• Exercise aim:
Which years are named in the article on Mississippi school desegregation, and what does it tie to each one? List them all.

• Exercise text:
Bolton’s work details the persistent efforts of Mississippi’s
ruling elite to maintain a dual, “separate but equal” school
system, one for whites and one for blacks, and the ensuing legal
battle to bring about a unified education system.
“I’ve always been interested in school desegregation,” said
Bolton, a former Southern Miss history professor who was at
the Hattiesburg Public Library recently to sign copies of his
book. “There’s been some great books about the civil rights
movement, but they didn’t fully address school desegregation.
I felt it was a topic that needed to be pursued.”
Tragically, Bolton said, this system as well as efforts to
resist desegregation orders from the federal government, per
the Supreme Court’s Brown v. Board of Education decision in
1954, wasted untold amounts of funding that could have been
used for a more efficient, unified school system.
Ironically, it was a case involving Mississippi plaintiffs
in the case Alexander v. Holmes in 1969 that finally put the
teeth in the Brown case. The Brown case directed that school
desegregation take place with all due speed, giving those opposing
desegregation altogether an opening to prolong it indefinitely.
Alexander v. Holmes, in effect, ordered that desegregation take
place immediately.
“That meant Mississippi schools had to be desegregated in January
of 1970,” Bolton said.
As a rule, black schools and their students and faculty were
inadequately funded and served by the state. “For many black
Mississippians, integration was not the ultimate goal,” Bolton
said. “The goal was to get a better education for their children,
and the way to do that was to force the two systems to become
one.”

• Data shown:

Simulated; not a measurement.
{"formula": "Bi3Al5O12", "space_group": "Ia-3d", "property": "point defect", "of": {"defect": "Mg on Al's site", "site": ["Al", "16a", 0, 0, 0]}, "method": {"name": "HSE06 supercell at one k-point, with the atoms held where r²SCAN left them after a search in PBEsol, and corrected for its size", "program": "VASP 6.6.1, with our DFT code for the band gap and the permittivities, and pydefect 0.10.1 for the correction"}, "notes": ["Only the nearest neighbours are listed, so longer bonds may be left out.", "In such a compound of Bi, HSE06's gap may be too wide as well as too narrow, and the levels' depths err with it.", "The remaining notes are on the crystal's structure and ground state.", "With spin–orbit coupling a gap in r²SCAN is usually too narrow, so it needn't be nearer the real one than the gap without."], "caution": "Some of these results are doubtful; see the notes after them.", "values": {"host_band_gap_eV": 4.36, "stable_charges": [0, -1], "further_charges_may_be_stable": true, "transition_levels": [{"charges": "0/-1", "above_valence_band_eV": null, "below_conduction_band_eV": null}]}, "structure": {"cell": {"a": 12.269}, "sites": [["Bi", "24c", 0.125, 0, 0.25], ["Al", "16a", 0, 0, 0], ["Al", "24d", 0.375, 0, 0.25], ["O", "96h", 0.0343, 0.0464, 0.6468]], "relaxed_in": "r²SCAN", "starting_structure": "a calculated one from the Alexandria database"}, "ground_state": {"method": "r²SCAN", "program": "our DFT code", "energy_above_hull_meV_per_atom": 59, "magnetic_order": "none"}, "notes_on_the_results": {"notes": ["Charges from +1 to −1 were calculated, in a supercell of 80 atoms whose images lie 10.6 Å apart. There, at one mean-value k-point, away from Γ, VASP relaxed ten defect structures with PBEsol, and then, with r²SCAN, the best at each charge that the defect held. A relaxation stops, often at its first step in the second functional, once it is predicted to gain under 4 meV more in the first or 8 meV in the second, and that gain is counted. One that runs out of steps may have up to 50 meV left. The size correction (after Kumagai and Oba) uses a static permittivity of 35. Of two sites it is on the one that is lowest at a charge of −1, by 0.14 eV in PBEsol. Its other charges were started only there, and on another site its levels may differ.", "VASP then ran HSE06 on two of the defect's structures and on the perfect cell, with the atoms held. Those are the states that were stable in r²SCAN or might become so, and the hybrid hasn't tested any other charge. The valence-band top is the perfect cell's highest level, moved by r²SCAN's step from its k-point to the true top, and the gap of 4.4 eV is HSE06's by our DFT code. These values leave out spin–orbit coupling, which narrows the ground state's gap by 0.53 eV.", "As the Fermi level rises through the gap, the defect's charge goes from 0 to −1. (0/−1) isn't settled: at a charge of 0, the search for a trapped hole found only one that has at most a quarter of its orbital on any one atom, and whose depth this method can't give. Such a carrier can still be a small polaron that one atom shares with its neighbours. By r²SCAN or r²SCAN+rVV10, with the self-interaction taken out, most that we examined had over two thirds of their orbital on seven atoms. It isn't known whether the defect can turn positive.", "Counting from the valence-band top, the study from r²SCAN's energies, in the same gap, has (0/−1) not settled.", "At a charge of −1, it has 6 O at 2.07 Å, where Al had 6 O at 1.93 Å.", "In HSE06 some of the charge is in a band at a charge of 0, so that state is left out.", "These further numbers aren't settled. A state at a charge of 0 isn't counted, since some of the charge is in a band. If it is counted, then by HSE06's own states, at 0 and −1, (0/−1) lies 0.12 eV above the valence-band top. The energy of a hole in a wide orbital depends on the cell. At its one k-point, the perfect crystal's highest filled level lies 0.12 eV below the valence-band top, and the hole gains up to 0.14 eV by exchange with itself.", "The remaining notes are on the crystal's structure and ground state.", "The ground state's band edges weren't searched for again with spin–orbit coupling, so its gap with that may be too wide.", "Without spin–orbit coupling, a wide gap in r²SCAN of an oxide of Bi is typically within about 10% of the measured edge of absorption."], "on_the_method": {"known_error": "Only two deep acceptors' levels were checked, which were 0.06 and 0.13 eV deeper than measured."}}, "run_times": {"this_property": ["Our DFT code, r²SCAN single point (80 atoms, 3×3×3 k-mesh): 10 s on 16 vCPUs (AMD EPYC).", "Our DFT code, HSE06 single point (80 atoms, 2×2×2 k-mesh): 2.2 min on 32 vCPUs (AMD EPYC).", "Our DFT code, r²SCAN single point with band energies (80 atoms, 3×3×3 k-mesh, bands at 4 k-points): 12 s on 16 vCPUs (AMD EPYC).", "Our DFT code, r²SCAN DFPT Γ-point phonons, permittivity and Born charges with their ground state (80 atoms, 3×3×3 k-mesh, further k-points of its own for the field's response): 4.6 min on 16 vCPUs (AMD EPYC).", "pydefect, finite-size charge corrections, 14 runs: 2 to 4 s each on 4 vCPUs, summing to 36 s.", "Its runs, timed or not, include those on the perfect crystal, and the semilocal search for the defect's structures."]}}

• Your solution:
- 1954: the Supreme Court's Brown v. Board of Education decision
- 1969: the case Alexander v. Holmes
- 1970: Mississippi schools had to be desegregated in January of this year